== Page excerpt ==
--- START ---

Africa’s insurance market is the most underserved in the world — but activity in the sector is on the increase, a trend that could signal a new phase of growth.
A number of insurance firms— including German giant Allianz — are either consolidating their operations, entering into joint ventures, rebranding or tapping into technology to widen their presence or scope of product offerings, in battle for a share in the nascent but growing market.
A Sanlam-Allianz tie-up is the latest joint venture in the market, combining the German giant, present in 170 countries, with the largest insurance company in Africa. The venture will see the two firms combine their Africa operations to form one of the largest non-banking financial service entities on the continent, with a combined group equity value of €2-billion.
Last month, Allianz acquired a controlling stake in Jubilee General Insurance of Tanzania, the fourth acquisition in two years after Allianz agreed to take up a controlling stake in Jubilee Holdings’ short-term business, covering property/casualty in five African countries, with the acquisition of a Mauritian business the final transaction, pending regulatory approval.
The Sanlam-Allianz joint venture will boast a presence in 29 countries and aims to increase life and general insurance penetration, accelerate product innovation and drive financial inclusion in high-growth African markets, the statement said.
Other activity in the sector includes a rebrand for Old Mutual. After seven years of trading as UAP Old Mutual, that joint venture has begun a phased rebrand to market itself as one brand — Old Mutual — in the East African market. The rebrand will allow this “African-born” entity that has operated on the continent since 1845, to tap into “a growing regional investment and business hub”.
Like Sanlam-Allianz, Old Mutual has also affirmed its commitment to grow into a pan-African entity through product innovation and providing cover for multinationals.
“East Africa is growing as a regional investment and business hub, with this growth comes new opportunities for alternative investments, innovation, and expansion, and as Old Mutual Kenya we are ready to partner with Kenyan customers, communities, and stakeholders to ensure we harness this potential,” Allianz said.
Operations in Rwanda are already being rebranded to Old Mutual and this will be followed by Kenya, Uganda, South Sudan and Tanzania operations, an exercise expected to be complete in 2023.
Also angling for the East African market is the Mauritian Insurance company, MUA, following its takeover of the non-life activities of Saham Kenya and the successful integration of the two entities in 2021.
MUA has operations in Mauritius, Kenya, Tanzania, Uganda, Seychelles and Rwanda. With the consolidation of its Kenyan activities, it hopes to increase its share in the market and is banking on its pan-African outlook and brand (it was previously a part of Sanlam) to win customers.
The Research and Markets firm projects Africa’s insurance market to grow at a compounded annual growth rate of 7% to 2026, and is seen significantly raising its value beyond the $70-billion recorded in 2020.
Among the key factors driving the industry in the African region, the research firm says, is the opportunity of entirely untapped markets, both to regional and global players.
“Key players from the global market seek to exploit these untapped regional opportunities, along with exploring ventures in concentrated markets,” according to Research and Markets.
South Africa is considered a highly competitive market because of the presence of well-capitalised local players, who currently control 70% of the continent’s insurance premiums, according to MacKinsey.

--- END ---

== Exercise prompt ==
According to the article on Africa's insurance market, in how many countries will the Sanlam-Allianz joint venture have a presence?

== Listed records ==
--- START ---

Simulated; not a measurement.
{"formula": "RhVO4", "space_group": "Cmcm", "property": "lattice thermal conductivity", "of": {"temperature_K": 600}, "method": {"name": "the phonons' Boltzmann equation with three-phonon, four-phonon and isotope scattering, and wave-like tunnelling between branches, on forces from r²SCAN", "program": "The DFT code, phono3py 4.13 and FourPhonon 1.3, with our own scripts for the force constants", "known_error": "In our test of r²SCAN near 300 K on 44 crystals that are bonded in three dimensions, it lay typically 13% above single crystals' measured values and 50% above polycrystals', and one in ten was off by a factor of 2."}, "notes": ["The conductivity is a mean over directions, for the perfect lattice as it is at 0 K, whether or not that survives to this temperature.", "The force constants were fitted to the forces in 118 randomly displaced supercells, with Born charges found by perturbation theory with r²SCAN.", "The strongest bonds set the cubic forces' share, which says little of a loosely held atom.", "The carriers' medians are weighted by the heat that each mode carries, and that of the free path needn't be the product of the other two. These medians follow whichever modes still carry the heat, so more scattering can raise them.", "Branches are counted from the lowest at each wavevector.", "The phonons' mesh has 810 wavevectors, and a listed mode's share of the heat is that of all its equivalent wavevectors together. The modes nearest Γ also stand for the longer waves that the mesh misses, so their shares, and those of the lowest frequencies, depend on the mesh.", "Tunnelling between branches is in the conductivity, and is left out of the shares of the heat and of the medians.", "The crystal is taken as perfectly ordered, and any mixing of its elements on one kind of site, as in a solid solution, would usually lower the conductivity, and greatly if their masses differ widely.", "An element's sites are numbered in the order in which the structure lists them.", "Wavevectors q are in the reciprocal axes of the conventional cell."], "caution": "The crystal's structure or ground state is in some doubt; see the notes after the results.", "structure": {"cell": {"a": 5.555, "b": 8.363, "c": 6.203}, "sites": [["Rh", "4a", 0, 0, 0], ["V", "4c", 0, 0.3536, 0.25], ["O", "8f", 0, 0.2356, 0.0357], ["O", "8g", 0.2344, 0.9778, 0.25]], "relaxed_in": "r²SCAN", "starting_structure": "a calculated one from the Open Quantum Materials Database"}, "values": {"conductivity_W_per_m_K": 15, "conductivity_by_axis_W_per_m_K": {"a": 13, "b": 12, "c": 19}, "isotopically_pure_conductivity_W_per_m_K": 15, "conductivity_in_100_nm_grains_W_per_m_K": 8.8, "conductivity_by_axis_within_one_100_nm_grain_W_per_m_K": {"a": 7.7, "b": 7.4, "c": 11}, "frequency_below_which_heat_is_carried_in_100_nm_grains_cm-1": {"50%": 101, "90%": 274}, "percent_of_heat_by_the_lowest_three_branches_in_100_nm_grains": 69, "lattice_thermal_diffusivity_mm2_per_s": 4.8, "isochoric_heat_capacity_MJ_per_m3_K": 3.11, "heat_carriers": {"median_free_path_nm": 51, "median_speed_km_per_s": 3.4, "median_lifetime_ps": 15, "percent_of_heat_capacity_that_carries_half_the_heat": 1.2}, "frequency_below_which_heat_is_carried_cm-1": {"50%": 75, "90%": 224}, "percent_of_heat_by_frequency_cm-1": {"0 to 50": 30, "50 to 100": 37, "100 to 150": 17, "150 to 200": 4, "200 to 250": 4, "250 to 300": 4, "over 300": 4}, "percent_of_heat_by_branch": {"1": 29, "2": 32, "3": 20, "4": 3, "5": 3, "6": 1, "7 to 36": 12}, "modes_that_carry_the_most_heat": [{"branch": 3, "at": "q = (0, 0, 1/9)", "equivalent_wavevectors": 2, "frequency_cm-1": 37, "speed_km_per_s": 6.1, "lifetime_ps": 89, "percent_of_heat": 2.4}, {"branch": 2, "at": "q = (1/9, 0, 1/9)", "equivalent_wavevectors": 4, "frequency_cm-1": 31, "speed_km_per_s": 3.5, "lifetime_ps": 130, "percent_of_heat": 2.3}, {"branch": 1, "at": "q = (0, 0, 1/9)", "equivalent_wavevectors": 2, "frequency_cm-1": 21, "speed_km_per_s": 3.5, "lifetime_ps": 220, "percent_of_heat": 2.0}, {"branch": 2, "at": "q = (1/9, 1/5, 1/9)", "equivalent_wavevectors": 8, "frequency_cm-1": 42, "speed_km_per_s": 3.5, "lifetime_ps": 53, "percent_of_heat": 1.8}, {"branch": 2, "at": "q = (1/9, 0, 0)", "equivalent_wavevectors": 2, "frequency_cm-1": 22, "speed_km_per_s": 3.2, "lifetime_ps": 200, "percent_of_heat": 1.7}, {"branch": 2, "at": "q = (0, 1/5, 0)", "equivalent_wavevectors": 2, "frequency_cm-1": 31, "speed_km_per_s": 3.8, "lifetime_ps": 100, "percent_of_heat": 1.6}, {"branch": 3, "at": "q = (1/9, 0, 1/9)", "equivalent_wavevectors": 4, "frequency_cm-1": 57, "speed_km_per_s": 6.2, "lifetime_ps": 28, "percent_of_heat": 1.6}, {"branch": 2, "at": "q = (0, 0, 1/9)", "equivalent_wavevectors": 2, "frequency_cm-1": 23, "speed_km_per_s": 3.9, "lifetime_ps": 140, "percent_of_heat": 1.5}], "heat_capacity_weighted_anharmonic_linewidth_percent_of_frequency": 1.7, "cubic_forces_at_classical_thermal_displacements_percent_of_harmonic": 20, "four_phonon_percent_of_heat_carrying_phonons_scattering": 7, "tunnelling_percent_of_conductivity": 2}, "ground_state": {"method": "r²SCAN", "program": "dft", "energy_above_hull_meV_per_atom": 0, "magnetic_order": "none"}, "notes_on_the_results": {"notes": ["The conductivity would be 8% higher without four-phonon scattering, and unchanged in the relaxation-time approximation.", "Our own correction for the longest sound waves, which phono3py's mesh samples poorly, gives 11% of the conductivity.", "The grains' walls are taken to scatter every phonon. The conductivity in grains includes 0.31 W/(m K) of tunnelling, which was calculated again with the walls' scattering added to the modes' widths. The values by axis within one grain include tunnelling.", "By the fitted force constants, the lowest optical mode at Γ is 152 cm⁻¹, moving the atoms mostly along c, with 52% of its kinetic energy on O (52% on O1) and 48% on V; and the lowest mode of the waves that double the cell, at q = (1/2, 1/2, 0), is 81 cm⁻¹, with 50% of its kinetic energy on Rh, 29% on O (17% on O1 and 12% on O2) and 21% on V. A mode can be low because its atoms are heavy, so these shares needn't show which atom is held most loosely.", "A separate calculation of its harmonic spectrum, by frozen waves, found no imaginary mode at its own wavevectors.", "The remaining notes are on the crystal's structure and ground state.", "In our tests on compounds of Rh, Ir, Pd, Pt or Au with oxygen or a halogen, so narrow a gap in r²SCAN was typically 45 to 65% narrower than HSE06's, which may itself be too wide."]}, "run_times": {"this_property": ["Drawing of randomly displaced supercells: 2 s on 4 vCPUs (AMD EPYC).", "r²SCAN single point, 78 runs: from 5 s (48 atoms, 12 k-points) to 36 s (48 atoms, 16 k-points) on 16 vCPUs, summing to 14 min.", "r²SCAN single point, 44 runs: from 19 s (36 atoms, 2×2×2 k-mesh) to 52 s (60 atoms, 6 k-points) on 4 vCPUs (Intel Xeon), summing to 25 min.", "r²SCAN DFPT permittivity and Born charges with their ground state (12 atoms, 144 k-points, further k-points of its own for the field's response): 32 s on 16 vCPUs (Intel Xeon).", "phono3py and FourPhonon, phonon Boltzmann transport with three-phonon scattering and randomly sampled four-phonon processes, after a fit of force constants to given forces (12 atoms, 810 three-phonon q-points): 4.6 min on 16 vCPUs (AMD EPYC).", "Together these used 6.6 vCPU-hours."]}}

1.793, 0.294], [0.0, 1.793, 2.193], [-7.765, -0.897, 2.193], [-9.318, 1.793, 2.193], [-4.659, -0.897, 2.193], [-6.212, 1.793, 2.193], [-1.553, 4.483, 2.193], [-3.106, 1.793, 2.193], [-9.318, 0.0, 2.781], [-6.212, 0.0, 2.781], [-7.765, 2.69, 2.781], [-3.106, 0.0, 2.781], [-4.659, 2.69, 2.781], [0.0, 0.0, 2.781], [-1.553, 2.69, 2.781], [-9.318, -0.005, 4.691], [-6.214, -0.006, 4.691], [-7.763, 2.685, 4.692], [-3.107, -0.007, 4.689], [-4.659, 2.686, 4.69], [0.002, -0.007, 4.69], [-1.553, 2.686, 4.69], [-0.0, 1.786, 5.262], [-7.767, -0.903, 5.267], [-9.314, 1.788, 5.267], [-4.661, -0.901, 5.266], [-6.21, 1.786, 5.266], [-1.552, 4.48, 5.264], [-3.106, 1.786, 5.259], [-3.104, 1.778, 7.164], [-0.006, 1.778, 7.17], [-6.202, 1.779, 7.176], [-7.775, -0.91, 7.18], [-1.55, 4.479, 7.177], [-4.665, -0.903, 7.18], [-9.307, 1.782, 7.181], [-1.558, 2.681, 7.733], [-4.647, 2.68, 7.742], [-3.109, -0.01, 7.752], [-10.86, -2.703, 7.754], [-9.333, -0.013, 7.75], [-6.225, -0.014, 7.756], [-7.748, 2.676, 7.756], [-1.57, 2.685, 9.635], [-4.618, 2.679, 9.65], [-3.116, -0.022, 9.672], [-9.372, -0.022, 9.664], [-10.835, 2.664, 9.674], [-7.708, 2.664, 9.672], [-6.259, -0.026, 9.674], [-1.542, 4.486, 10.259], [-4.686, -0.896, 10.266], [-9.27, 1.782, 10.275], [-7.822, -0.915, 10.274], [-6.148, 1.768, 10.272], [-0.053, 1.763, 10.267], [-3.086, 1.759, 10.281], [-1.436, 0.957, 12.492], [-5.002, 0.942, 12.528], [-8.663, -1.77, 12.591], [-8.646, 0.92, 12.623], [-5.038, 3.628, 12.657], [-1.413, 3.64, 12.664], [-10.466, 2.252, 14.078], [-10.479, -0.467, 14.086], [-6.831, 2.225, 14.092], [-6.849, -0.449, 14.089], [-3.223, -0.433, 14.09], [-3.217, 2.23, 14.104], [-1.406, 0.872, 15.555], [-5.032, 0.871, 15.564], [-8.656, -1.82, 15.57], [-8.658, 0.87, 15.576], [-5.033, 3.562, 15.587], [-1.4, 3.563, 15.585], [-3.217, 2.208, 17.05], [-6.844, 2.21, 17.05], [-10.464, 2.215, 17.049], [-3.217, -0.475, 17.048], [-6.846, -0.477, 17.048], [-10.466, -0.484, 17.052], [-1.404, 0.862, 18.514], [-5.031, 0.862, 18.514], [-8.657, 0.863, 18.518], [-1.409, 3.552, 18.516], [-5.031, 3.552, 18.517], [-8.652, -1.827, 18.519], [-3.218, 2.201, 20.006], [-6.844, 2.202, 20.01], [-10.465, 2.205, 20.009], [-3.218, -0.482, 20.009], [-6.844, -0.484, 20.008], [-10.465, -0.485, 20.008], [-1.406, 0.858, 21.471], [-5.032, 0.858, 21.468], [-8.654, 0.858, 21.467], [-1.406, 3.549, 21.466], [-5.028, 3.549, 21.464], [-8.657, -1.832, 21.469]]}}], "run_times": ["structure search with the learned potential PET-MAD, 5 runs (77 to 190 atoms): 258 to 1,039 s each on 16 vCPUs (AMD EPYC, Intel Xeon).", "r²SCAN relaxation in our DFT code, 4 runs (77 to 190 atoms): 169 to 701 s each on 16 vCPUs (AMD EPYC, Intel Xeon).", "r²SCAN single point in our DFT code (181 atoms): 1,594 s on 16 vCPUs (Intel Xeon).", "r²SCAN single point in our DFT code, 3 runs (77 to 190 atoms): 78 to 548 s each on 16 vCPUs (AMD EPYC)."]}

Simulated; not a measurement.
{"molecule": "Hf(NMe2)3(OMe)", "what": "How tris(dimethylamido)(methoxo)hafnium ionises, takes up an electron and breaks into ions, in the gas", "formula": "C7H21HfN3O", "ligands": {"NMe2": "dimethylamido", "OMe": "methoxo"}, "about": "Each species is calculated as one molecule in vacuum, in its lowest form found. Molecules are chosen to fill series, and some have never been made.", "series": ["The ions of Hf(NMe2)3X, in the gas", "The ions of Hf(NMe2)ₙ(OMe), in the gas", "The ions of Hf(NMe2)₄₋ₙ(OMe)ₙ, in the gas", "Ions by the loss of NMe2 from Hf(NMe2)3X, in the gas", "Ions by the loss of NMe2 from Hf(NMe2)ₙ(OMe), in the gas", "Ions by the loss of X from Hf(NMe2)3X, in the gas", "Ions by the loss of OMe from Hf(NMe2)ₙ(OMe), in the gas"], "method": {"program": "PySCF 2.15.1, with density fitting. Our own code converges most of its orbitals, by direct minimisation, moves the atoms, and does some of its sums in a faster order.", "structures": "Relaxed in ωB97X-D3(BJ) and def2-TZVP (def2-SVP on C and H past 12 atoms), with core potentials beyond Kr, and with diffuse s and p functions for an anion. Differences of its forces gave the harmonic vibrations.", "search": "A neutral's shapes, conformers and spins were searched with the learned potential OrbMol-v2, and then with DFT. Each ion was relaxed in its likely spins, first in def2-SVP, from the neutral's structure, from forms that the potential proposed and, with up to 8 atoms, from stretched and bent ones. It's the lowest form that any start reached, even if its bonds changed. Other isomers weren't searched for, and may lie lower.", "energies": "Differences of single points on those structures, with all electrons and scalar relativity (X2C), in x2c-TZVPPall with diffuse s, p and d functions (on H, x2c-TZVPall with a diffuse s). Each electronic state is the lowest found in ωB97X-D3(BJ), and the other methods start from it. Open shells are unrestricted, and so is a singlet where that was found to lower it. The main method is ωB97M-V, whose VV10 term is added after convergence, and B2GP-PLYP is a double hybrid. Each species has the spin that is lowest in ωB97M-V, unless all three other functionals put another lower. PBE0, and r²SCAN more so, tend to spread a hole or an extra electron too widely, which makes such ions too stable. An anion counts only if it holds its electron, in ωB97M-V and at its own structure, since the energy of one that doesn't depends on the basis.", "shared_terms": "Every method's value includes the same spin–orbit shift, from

--- END ---

== Task response ==
29 countries.